Startups are always looking for ways to boost their growth. One increasingly popular route lies with accelerators: fixed-term programmes that include mentorship and training and conclude with a public pitch or demo day.

It's worth thinking carefully about whether an accelerator is right for your startup. And once you've made the decision to apply for one, it's also worth preparing properly to ensure your startup has the best shot at success.

Firstly, should you even apply for an accelerator? Appealing though they may sound, an accelerator may not be right for your business. They are also tough to get onto, involve an intense process and they are highly time-consuming (most of them are a few months long) so it's worth considering the effort versus possible reward.

"All accelerators are challenging," says Osmond Desilva who runs Tech City Coffee meetup sessions for startups. "They have stringent conditions, get thousands of applications, and the acceptance rate at top ones like TechStars, Seedcamp or Microsoft Ventures is less than one percent." 

Harry Davies, senior acceleration manager at Wayra UK, says: "Whilst an accelerator can be a springboard, building a startup is still monumentally hard work. It should be best thought about as a means to an end, not an end in itself; you should plan to get to where you need to be regardless."

It's useful to widen the net as far as possible: attend a few open days at different accelerator schemes, to ensure you find the right fit. Talk to alumni startups who have been through the process as well, so you understand what's involved as fully as possible before committing to applying to a scheme.

What is the difference between an incubator and an accelerator? Read more here.

Don't get distracted by the money, Desilva warns: it comes at a price. Although most accelerators provide startups with an injection of around £20,000 in cash, plus mentoring and office space, they require two people to attend full time for several months. There will be a pitch day at the end, in most cases. Many accelerator schemes also require you to give up a stake in your business.

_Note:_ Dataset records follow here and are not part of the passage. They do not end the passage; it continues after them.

Surrogate-model predictions for real and hypothetical materials

| crystal | symmetry | case | theory | remark | (0/1+) thermodynamic transition level above the valence band edge [eV] |
|---|---|---|---|---|---|
| MgCd7O8 | P3m1 | Pb on Cd's site | ML-HSE06 hybrid DFT | further charges may be stable | 1.27 |
| HAs2PO6 | P21/c | point defect V_O | ML-r²SCAN with HSE06 band edges | further charges may be stable | 1.89 |
| BaBi2B4O10 | P21/c | point defect Sn_Bi | ML-HSE06 hybrid DFT | further charges may be stable | 2.04 |
| Ba4V6O19 | I23 | point defect Si_V | ML-r²SCAN with HSE06 band edges | further charges may be stable | 0.90 |
| GaAlAs2 | R3m | point defect Si_Ga | ML-r²SCAN with HSE06 band edges | further charges may be stable | 1.72 |
| Mg2SiMoW2S10 | C2 | Cl on S's site | ML-HSE06 hybrid DFT | further charges may be stable | 1.05 |
| SiAs2 | P43212 | As vacancy | ML-r²SCAN with HSE06 band edges | further charges may be stable | 0.39 |
| SrS | Fm-3m | point defect Cl_S | ML-HSE06 hybrid DFT | further charges may be stable | 3.45 |
| Mo2Se3S | P3m1 | point defect Cl_S | ML-HSE06 hybrid DFT | further charges may be stable | 0.90 |
| Al2Se3 | Cc | P on Se's site | ML-r²SCAN with HSE06 band edges | further charges may be stable | 0.25 |
| Sr9LaSc2P9 | P1 | point defect V_P | ML-r²SCAN+rVV10 with HSE06 band edges | further charges may be stable | 1.61 |
| Ba2Ge | Pnma | point defect Ge_i | ML-HSE06 hybrid DFT | further charges may be stable | 0.20 |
Approximate values from a learned model for materials that may not exist:

crystalline W3HfC4 electrode on a-HfO2 by ML-DFT (r2SCAN) (remark: a learned potential made the glass) → unrelaxed W_sep 1.98 J/m^2
Ir3InGa2 [P4/mmm] by ML-DFT (r2SCAN) → E_f -0.33 eV per atom
Gd2Cu7Zr12 [P-3] by ML-DFT (r2SCAN) → shear modulus 32.9 GPa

"Although it is an accelerator not an investor, they do see you as an investment proposal," he explains.

It's worth identifying which accelerators you want to apply for most of all.

"You need to be sure that it's right for you," says Davies. "Equally, knowing what you want to get out of a programme helps you better extract value. You will be inundated with opportunities, and you need to manage these strategically." 

Make a list, and create a standardised pitch deck with three simple slides explaining your business in bullet points and images, Desilva advises.

"Ensure you show your team in there, and even better show customers too," he adds. "The main focus should be on selling the benefits of the product specifically to the user. Simply explain the problem you are solving and how you are monetising that, without too many specifics or technical details."

Try to avoid buzzwords like AI, blockchain, 3D printing or claiming you're ‘like Uber', Desilva says. "Money is following those, but start with the problem not the tech," he advises.

"Lukewarm isn't going to cut it," Davies says. "You have to blow them away, connecting emotionally with the audience on a very human level, whilst taking them through a story that demonstrates an unstoppable journey towards your vision. Think of this pitch like a trailer to a film."